Plaintiff argues the trial court abused its discretion by granting defendant leave to intervene and setting aside the default judgment against the restaurant. Plaintiff contends: defendant failed to satisfy the requirements for intervention by lacking direct interest and expanding the litigation; the trial court should not have set aside the default judgment while leaving the default against the restaurant in effect; and defendant did not meet its burden demonstrating entitlement to relief under section 473. We disagree.

First, the trial court did not abuse its discretion in permitting defendant to intervene. Section 387, subdivision (a), provides in part, "Upon timely application, any person, who has an interest in the matter in litigation, or in the success of either of the parties, or an interest against both, may intervene in the action or proceeding." Our colleagues in Division Three of this appellate district have held: "Pursuant to . . . section 387, the trial court has discretion to permit a nonparty to intervene where the following requirements are satisfied: (1) the proper procedures have been followed; (2) the nonparty has a direct and immediate interest in the action; (3) the intervention will not enlarge the issues in the litigation; and (4) the reasons for the intervention outweigh any opposition by the parties presently in the action. [Citation.]" (Western Heritage Ins. Co. v. Superior Court (2011) 199 Cal.App.4th 1196, 1205, fn. 12 ("Western Heritage"); Gray v. Begley (2010) 182 Cal.App.4th 1509, 1521; Truck Ins. Exchange v. Superior Court (1997) 60 Cal.App.4th 342, 346.) Intervention may occur even after judgment has been entered. (Mallick v. Superior Court (1979) 89 Cal.App.3d 434, 437 [section 387 amended to "upon timely application" in 1977]; see Lazar v. Hertz Corp. (1983) 143 Cal.App.3d 128, 142.) Intervention is appropriate under these circumstances where an insurer has in interest in the judgment. (Western Heritage, supra, 199 Cal.App.4th at p. 1205; Royal Indemnity Co. v. United Enterprises, Inc. (2008) 162 Cal.App.4th 194, 206; Reliance Ins. Co. v. Superior Court (2000) 84 Cal.App.4th 383, 385-387.) No abuse of discretion occurred.

Second, plaintiff raises various issues concerning the restaurant's default. None of them warrant discussion. The default remains in full force.

______________________________

According to the passage on intervention and default, what is the status of the restaurant's default?

● **Extracted information**:
______________________________

Estimates, from a fitted model

Table. ML-estimated fundamental band gap [eV].
Ca0.96Na0.04F2 | 11.3
CsScSiS4 | 2.9
Rb2Ba2ErPdCl13 | 2.1
GaAs0.1Sb0.9 | 0.65
Mg0.3Li0.7O | 3.5
Ca2Y2S3O2 | 3.6
Te0.7Se0.3 (P3221) | 0.73
YTi0.95Fe0.05O3 (Pnma) | 1.4
Ga3Te0.85Se2.15 (C2/m) | 1.8
GdH2IO2 | 4.6
KCe0.95Sm0.05H2S2O9 | 3.7
SnBiS2Br | 1.4
Na0.5Ge0.9Sn0.1Pb1.75S4 | 2.0
GeHgS3 | 2.5
Sc2SnPbSe6 | 0.9
EuCrSbBrO5 | 2.4
Li2SiWO6 | 4.2
Rb3P6IrO12 | 4.5
SrLi4CrSb2As2 | 0.24
Bi2Te2.9Se0.1 | 0.19
Rb2Te3SO13 | 2.7
KYTe1.8Se0.2O6 | 3.8
Ru0.9Cl0.1Se1.96 | 0.9
Ba2ScO3Br | 4.9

# Machine-learning estimates for real and hypothetical materials (not calculations)

formula  space group  theory  total (electronic + ionic) dielectric constant
lanthanum fluoride selenide  P21/m, monoclinic  ML-r²SCAN  16.4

# Estimates from a network trained on simulations for known or invented materials (not first-principles results)

| formula | space group | functional | phonon free energy at 600 K [meV per atom] |
|---|---|---|---|
| ZrTiAl3Se11 | R-3m | ML-r2SCAN | -164 |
compound & symmetry & case & theory & remark & result \\
\hline
Mg2Sc16AlIr15 & P4/mmm & - & ML-r2SCAN & - & bare plasma frequency ω$_{pl}$ 3.09 eV \\
CsRb$_3$Li$_2$Cd$_3$S$_6$ & I$\bar{4}$m2 & neutral S-site vacancy ($\mathrm{V_{S}}$), S-rich & ML-r2SCAN & - & ΔE$_f$ 2.98 eV \\
junction between PbHf$_{0.25}$Sn$_{0.75}$O$_3$ and NaTa$_{0.25}$Sb$_{0.75}$O$_3$ (substrate: KTa$_{0.25}$Sb$_{0.75}$O$_3$(001)) & - & - & an ML model of a dielectric-dependent hybrid + spin-orbit coupling & this method failed a lab check & hole barrier from PbHf$_{0.25}$Sn$_{0.75}$O$_3$ into NaTa$_{0.25}$Sb$_{0.75}$O$_3$ 1.20 eV \\
junction between GaAsSb (Sb fraction 0.0625) and AlP (substrate: InP(001)) & - & - & ML-HSE06 + spin-orbit coupling & this method failed a lab check & electron barrier from GaAs$_{0.9375}$Sb$_{0.0625}$ into AlP 0.05 eV \\
BaMgSn$_2$Se$_6$ & P2$_1$/c & - & ML-r2SCAN, averaged at 300 K, over all directions & - & average hole effective mass 1.36 m_0 \\
crystalline WZrN2 on amorphous SiO2 & - & - & ML-r2SCAN & a learned potential made the glass; this method failed a lab check & effective gate work function φ$_m$,eff 4.40 eV \\
junction between GaAsP (P fraction 0.125) and InAlP (In fraction 0.5) (substrate: GaAs$_{0.6875}$P$_{0.3125}$(001)) & - & - & ML-HSE06 + spin-orbit coupling & this method failed a lab check & hole barrier from GaAs$_{0.875}$P$_{0.125}$ into In$_{0.5}$Al$_{0.5}$P 0.71 eV \\
KH$_2$Br & Cm & - & ML-r2SCAN & - & ε$_∞$ (r2SCAN) 2.38 \\
bct Pa (110)/monoclinic Nb$_2$O$_5$ (100) & - & - & ML-r2SCAN+rVV10 with HSE06 band edges & this method failed a lab check & barrier height Φ$_{Bn}$ 0.27 eV \\
Ti$_3$Nb$_2$CN$_4$ & P$\bar{3}$m1 & (10$\bar{1}$0) surface & ML-RPBE & - & ΔE_O (RPBE) -1.52 eV \\
orthorhombic Mo$_2$C (010) grown on cubic CaO (100) & - & - & ML-r2SCAN+rVV10 & this method failed a lab check & separation work 1.45 J m-2 \\
I4/mmm In(001) on C2/m In2Ge2O7(010) & - & - & ML-r2SCAN+rVV10 with HSE06 band edges & this method failed a lab check & barrier height Φ$_{Bn}$ 0.26 eV \\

# Approximate values from a learned model for real and hypothetical materials

ML-r²SCAN run on CaGdPd2As2 (P63/mmc), (0001) surface finished: vacuum work function = 1.9 eV
ML-r2SCAN+rVV10 run on (101) Bi2CoLa5 surface (#55) finished: vacuum work function = 3.0 eV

# Output of a DFT surrogate for materials that may not exist (not first-principles results)

When Tl₂(TeH)Cl (space group P2₁/m, monoclinic) is calculated with ML-r2SCAN+rVV10 shifted to the HSE06 gap, the α_dir(589 nm) is 3 per μm. We ran ML-r2SCAN+U shifted to the HSE06 gap on CoFeTi(AsO₄)₃ (space group R3c, rhombohedral) and found that its α_dir(589 nm) is 0 per μm. We ran ML-r2SCAN+rVV10 shifted to the HSE06 gap on Li4PoH12Se4S3 (space group C2/m) and found that its α_dir(589 nm) is 0 per μm. We ran ML-r2SCAN+rVV10 shifted to the HSE06 gap on NaTl₂NbSe₄ (space group I4̄2m, tetragonal) and found that its α_dir(589 nm) is 0 per μm. When AgSnPO4 (space group Pbca) is calculated with ML-r2SCAN shifted to the HSE06 gap, the α_dir(589 nm) is 0 per μm. We ran ML-r2SCAN+rVV10 shifted to the HSE06 gap on GaH₈C₁₆Cl₄O₈F₇ (space group P2₁/c, monoclinic) and found that its α_dir(589 nm) is 0 per μm. When Ba₇Ag₁₄CS₇O₄₄ (space group P2₁, monoclinic) is calculated with ML-r2SCAN shifted to the HSE06 gap, the α_dir(589 nm) is 0 per μm. We ran ML-r2SCAN shifted to the HSE06 gap on NiSc₂GeO₆ (space group R3, rhombohedral) and found that its α_dir(589 nm) is 0 per μm. When V2O2(OCs)3 (space group Cm) is calculated with ML-r2SCAN+U+rVV10 shifted to the HSE06 gap, the α_dir(589 nm) is 0 per μm. When CsCaInS3 (space group C2/c) is calculated with ML-r2SCAN shifted to the HSE06 gap, the α_dir(589 nm) is 0 per μm. When LaZrI₂N₂ (space group P1̄, triclinic) is calculated with ML-r2SCAN+rVV10 shifted to the HSE06 gap, the α_dir(589 nm) is 0 per μm. We ran ML-r2SCAN+rVV10 shifted to the HSE06 gap on NpP₂S₆ (space group P4₂/m, tetragonal) and found that its α_dir(589 nm) is 2 per μm. We ran ML-r2SCAN shifted to the HSE06 gap on Al₇O₂F₁₇ (space group Cc, monoclinic) and found that its α_dir(589 nm) is 0 per μm. When Rb₃Mg₂BrCl₆ (space group P4/mmm, tetragonal) is calculated with ML-r2SCAN shifted to the HSE06 gap+SOC, the α_dir(589 nm) is 0 per μm. We ran ML-r2SCAN shifted to the HSE06 gap on YBe3N3 (space group P63/mmc) and found that its α_dir(589 nm) is 0 per μm. We ran ML-r2SCAN shifted to the HSE06 gap on K3V3O6(BO3)2 (space group P-1) and found that its α_dir(589 nm) is 0 per μm.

ML estimates for materials that may not exist

crystal & space group & system & functional & remark & result \\
\hline
K7Mo12S16 & P1 & (001) surface & an ML model of the study of adsorption in HSE06 (starting from r2SCAN's structures) & - & HSE06 adsorption energy of H 0.0 eV \\
MgZr$_2$O$_2$(PO$_4$)$_2$ & P2$_1$/c & interstitial O & ML-HSE06 hybrid DFT & further charges may be stable & (+/0) CTL above the VBM 1.6 eV \\
amorphous As7P56Se37 & - & - & ML-r2SCAN with HSE06's shift & a learned potential made the glass; this method failed a lab check & estimated Tauc optical gap 1.5 eV \\
Cr in Cu at 900 K & - & - & ML-r2SCAN meta-GGA & - & ΔG$_{seg}$ (bulk → GB) -0.3 eV \\
melt-quenched amorphous Ni$_{60}$Ta$_{35}$P$_5$ & - & - & ML-r2SCAN meta-GGA & a learned potential made the glass & mass density (ρ) 12.7 g/cc \\
Sc2MoO & Cmmm & - & ML-r2SCAN meta-GGA & - & ΔH$_f$ -1.6 eV per atom \\
Sb2Sc7Ge6CdTe24 & R3m & (0001) surface & an ML model of the study of adsorption in HSE06+D4 (starting from r2SCAN's structures) & - & N* adsorption energy ΔE$_{ads}$ (hybrid DFT, HSE06+D4) 1.3 eV \\
Cs$_2$SrU$_3$Se$_8$ (cesium strontium uranium selenide) & R3m & Nb on the U site, in the growth that favours it most & ML-r2SCAN+rVV10 with HSE06 band edges & further charges may be stable & defect formation energy with E$_F$ halfway between the VBM and CBM 1.3 eV \\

______________________________

● **Answer area**: It remains in full force.